Starring British-Pakistani actor Riz Ahmed as the soulful Changez, the film is based on an award-winning novel by Mohsin Hamid and set in corporate New York and a richly-hued Lahore, before and after the September 11, 2001 attacks. It examines the traces of a young Pakistani’s journey from Wall Street high flyer to suspected radical targeted by the American intelligence following the attacks.
The adaptation of Mohsin Hamid’s 2007 novel was directed by Mira Nair, an Indian who lives in New York, where she said attitudes towards her and others from Asia quickly changed following the 9/11 attacks. “Suddenly it became a place where people who look like us became ‘the other’ and that was painful, and that was also part of the inspiration to make this film,” she told reporters after a press screening of the movie.
She added that “I believe I’ve been put on this earth to tell stories of people like me who live between worlds.”
“It was a very complicated and painful time,” added Nair, who won the Golden Lion for best picture at the Venice film festival in 2001 for ‘Monsoon Wedding’. The film-maker said she felt well placed to portray the story of Changez, who is tipped for the top in the world of high finance before the events of September 2001 turn his world upside down.
The audience gasped in horror at the humiliations Changez suffers, such as a cavity search at the airport and aggressive interrogations. Ostracised and drawing suspicion at every turn, he returns to Pakistan to teach at a university in Lahore. There he is approached by a radical militant cell that wants him to join its violent campaign against Western interests.

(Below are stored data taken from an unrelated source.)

InGa5N6 in R3, substitutional Si on the Ga site (Si_{Ga}) (site 3 of 3), substituted fraction x = 1/10
functional: MS2
remark: doubtful: it includes the strain energy of another functional's geometry
substitution energy: -0.39 eV

ordered Zr0.5Ti0.5Si in Pmn21
functional: rev-vdW-DF2
density of states N(E) averaged over approximately E_F ± 0.2 eV: 0.294 states/eV per atom

ScGaAl2P4(110) slab in P4/mmm, 5.2 Å thick layer
functional: DFT (LDA)
density of states N(E) averaged over approximately E_F ± 0.2 eV: 0.305 states/eV per atom

CrBr3 (chromium tribromide) in R-3, free-standing 2D crystal, 2-layer stack
functional: r2SCAN+rVV10
average distance from each atom to its closest neighbor: 2.504 Å
thickness excluding van der Waals radii: 9.016 Å
mean interlayer distance: 6.144 Å

InGa2Se3 in Cm, sheet, 1 layer
functional: DFT (LDA)
remark: doubtful: it includes the strain energy of another functional's geometry
E_f: -0.48 eV atom⁻¹

MgH4ZnO4 in P2/m, sheet, 1 layer
functional: PBE+D3(BJ)
cleavage energy E_cl: 0.58 J m⁻²

Hf2GeSiO8 in I-4
functional: DFT (PBEsol)
CBM effective mass: 1.23 mₑ

ordered Zn0.5Hg0.5Te(11-20) slab in R3m, 4.5 Å thick layer
functional: DFT (PBE)
ionisation energy: 5.27 eV

Mg2Hg(100) slab in Pnma, 12.2 Å thick layer
functional: DFT (LDA)
density of states N(E) averaged over approximately E_F ± 0.2 eV: 0.296 states/eV per atom

chalcostibite copper antimony disulfide(100) slab, 9.0 Å thick layer
functional: PET-MAD-S 1.6 (machine-learned potential)
surface energy per unit area: 0.45 J m⁻²

NaBeSb in P63/mmc, substitutional Al on the Be site (Al_{Be}), doped at 1 in 8, biaxially strained by -1.6% in the (0001) plane
functional: PBEsol+D3
calculated gap between the highest occupied and lowest unoccupied levels: 0.000 eV

La2Sn(10-10) slab in P63/mmc, 4.9 Å thick layer
functional: DFT (PBE)
surface energy per unit area: 0.84 J m⁻²

rutile tungsten dioxide(100) slab in P42/mnm, 10.0 Å thick layer
functional: DFT (PBE)
WF: 5.90 eV
experiment: WO2 (P21/c): work function 4.95 eV

LaRhGe3 in I4mm
functional: MACE-MPA-0 (machine-learned potential)
V/N: 20.3 Å³/atom

Sc3In in Pm-3m, (111) surface, 10.3 Å film
functional: DFT (LDA)
density of states N(E) averaged over approximately E_F ± 0.2 eV: 1.801 states/eV per atom

FeSi-type ruthenium monosilicide(001) slab, 4.7 Å thick layer
functional: DFT (LDA)
average distance from each atom to its closest neighbor: 2.362 Å
height difference between the highest and lowest nuclei in the film: 2.993 Å
min. internuclear distance: 2.359 Å

zinc-blende InAs in F-43m
functional: DFT (PBE)
remark: doubtful
polycrystalline P-wave velocity: 3.846 km/s
speed of sound (shear waves, polycrystal): 2.050 km/s
θ_D from the mean sound velocity: 219.5 K
experiment: longitudinal speed of sound 4.35 km/s, transverse speed of sound 2.35 km/s, Debye temperature 249 K (sphalerite)

CuPt-ordered InGaAs2 in R3m, neutral In vacancy, 28-atom cell, from the pure elements
functional: DFT (r2SCAN)
remark: doubtful: it includes the strain energy of another functional's geometry
ΔE_f: 3.46 eV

Ahmed, who also starred in the controversial suicide bomber comedy ‘Four Lions’, said he shared some of Changez’s frustrations. “We are to some extent defined by the labels that are slung around our neck,” he told a news conference.
Nair told reporters ahead of the evening red carpet premiere that “We all know there has been an enormous schism between the East and the West in this last decade. I sought to bring some sense of bridge-making, some sense of healing, basically some sense of communication.” Nair also said she took as her starting point the 1966 movie ‘The Battle of Algiers’, acclaimed for its even-handed treatment of the Algerian war in the 1950s.
Published in The Express Tribune, August 30th, 2012.